Hyonix - LON1 Network becoming unstable – Incident details

All systems operational

LON1 Network becoming unstable

Resolved
Partial outage
Started 2 months agoLasted 9 days

Affected

Core Networks

Partial outage from 10:23 PM to 7:37 AM, Operational from 7:37 AM to 5:17 PM

London, UK (LON1)

Partial outage from 10:23 PM to 7:37 AM, Operational from 7:37 AM to 5:17 PM

Updates
  • Resolved
    Resolved
    This incident has been resolved.
  • Monitoring
    Monitoring

    We were able to confirm that the issue was solved after multiple tests from multiple sources.

    Our team will schedule a core router upgrade in the coming days to fix this issue permanently.

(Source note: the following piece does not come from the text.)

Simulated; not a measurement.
{"formula": "MgMnI4", "space_group": "R-3m", "property": "refractive index and optical absorption", "method": {"name": "r²SCAN+U+rVV10 by independent particles, moved to HSE06's gap, without excitons, local fields, phonons or spin–orbit coupling", "program": "dft", "known_error": "We have no test on magnets, and in our tests on 54 other crystals with direct gaps over 1.2 eV, it missed the refractive index measured below the gap by 3% on average."}, "notes": ["In a magnet one shift for all transitions is crude, and those within an ion's own shell, which colour many such crystals, are missing. Local fields would lower the index and the absorption most for light polarised perpendicular to its layers. In our tests on four layered semiconductors, that index less the one within the layers was 0.2 to 0.6 too high, so a large birefringence may be half the real one, and a small one many times too small or of the wrong sign. If p, d or f levels of I form a band edge, spin–orbit coupling mixes them, which can brighten a weak or forbidden transition, though not one that parity forbids, and can shrink the spread between polarisations.", "Spin–orbit coupling, which is left out, narrows the band gap by an estimated 0.31 eV, and may move the onsets by as much. A solar cell's efficiency could be far from this one.", "The onsets share the error of HSE06's gap. We have no test on such magnets, and in our tests on 44 magnetic insulators of 3d metals HSE06 missed the measured gap by 0.7 eV on average.", "Coordinates of k are in the reciprocal axes of the conventional cell.", "The remaining notes are on the crystal's structure and ground state.", "In our tests on five chlorides and bromides, the gap in r²SCAN with a U was up to 1.5 eV too narrow.", "With spin–orbit coupling a gap in r²SCAN+U+rVV10 is usually too narrow, so it needn't be nearer the real one than the gap without.", "r²SCAN+U+rVV10 can choose the wrong magnetic order, or give one to a crystal that really has none."], "caution": "The crystal's structure or ground state is in some doubt; see the notes after the results.", "structure": {"cell": {"a": 4.149, "c": 41.223}, "sites": [["Mg", "3a", 0, 0, 0], ["Mn", "3b", 0, 0, 0.5], ["I", "6c", 0, 0, 0.2071], ["I", "6c", 0, 0, 0.3739]], "relaxed_in": "r²SCAN+U+rVV10 (U = 1.7 eV on Mn)", "starting_structure": "a calculated one, made by putting other elements into a structure from the Materials Project or the Crystallography Open Database and relaxing it with the learned potential PET-OMat"}, "values": {"refractive_index_at_long_wavelengths": 2.09, "electronic_permittivity": 4.38, "refractive_index_at_589_nm": 2.16, "refractive_index_at_589_nm_by_polarisation": {"across c": 2.18, "along c": 2.13}, "birefringence_at_long_wavelengths": 0.044, "birefringence_at_589_nm": 0.053, "abbe_number": 23, "onset_of_direct_absorption_at_1_per_μm_eV": 4.38, "onset_above_band_gap_eV": 1.1, "onset_of_direct_absorption_at_10_per_μm_eV": 4.97, "direct_absorption_at_589_nm_per_μm": 0, "efficiency_of_an_ideal_solar_cell_0.5_μm_thick_by_direct_absorption_percent": 0.0}, "ground_state": {"method": "r²SCAN+U+rVV10", "program": "dft", "energy_above_hull_meV_per_atom": 0, "magnetic_order": "ferromagnetic", "kind_of_order_is_decided_in_this_method": false}, "notes_on_the_results": {"notes": ["Every transition is moved up by 0.63 eV, which makes the least direct gap 4.10 eV, as in HSE06. The band gap in HSE06 is 3.28 eV, and without a phonon or the flip of a spin nothing is absorbed between the two.", "The transition across r²SCAN+U+rVV10's least direct gap, at the zone-boundary point k = (0, 0.5, 1), is forbidden or nearly so: its Kane energy 2|p|²/m is under 0.01 eV. The first transition at that point whose mean Kane energy is 1 eV or more lies 1.00 eV higher.", "Some polarisation reaches 1 per μm at 4.37 eV, and at 4.48 eV all of them do, a spread of 0.11 eV. By axis, it is first reached at 4.37 eV across c and 4.48 eV along c.", "Up to 11 eV, the mean ε₂, smoothed by 0.1 eV, has peaks of 8.7 at 7.3 eV and 8.3 at 8.1 eV.", "The remaining notes are on the crystal's structure and ground state.", "The magnetic order is undecided, since the lowest states are too close to rank with confidence."]}, "run_times": {"this_property": ["HSE06 single point with band energies (6 atoms, 49 k-points, bands at 4 k-points, spin-polarised): 24 s on 16 vCPUs (AMD EPYC).", "PBEsol+U single point (6 atoms, 16 k-points, spin-polarised): 6 s on 4 vCPUs (Intel Xeon).", "HSE06 single point (6 atoms, 49 k-points, spin-polarised): 13 s on 16 vCPUs (AMD EPYC).", "r²SCAN+U+rVV10 single point with independent-particle optics (6 atoms, 200 k-points, 90 bands, k·p interpolation between the k-points, spin-polarised): 82 s on 4 vCPUs (Intel Xeon).", "r²SCAN+U+rVV10 single point with independent-particle optics (6 atoms, 200 k-points, 1 k-point for the optics, 20 empty bands, spin-polarised): 74 s on 4 vCPUs (Intel Xeon).", "Together these used 21 vCPU-minutes."]}}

For now, no further impact is anticipated.

    We sincerely apologize for any inconvenience caused.

    Please let us know if you still experiencing any issues!

  • Identified
    Update

    We've completed the rollback and everything looks to be restoring to normal. We were still monitoring the issue closely.

  • Identified
    Identified

    After extensive troubleshooting effort and gathering data from other sources (upstream, partners), we've been able to narrow down the issue to one of our Cores not forwarding packets properly, causing an internal ARP flood. This issue was caused due to an Arista software bug after we converted our network to VXLAN-EVPN based.

    Our team began to rollback all the changes.

  • Investigating
    Investigating

    This is a snapshot of the incident timeframe, status was posted after the incident concluded due to lack of human resources.

    We were aware of the issue where LON1 would randomly dropping packets. Our team is currently waiting for responses from all related parties.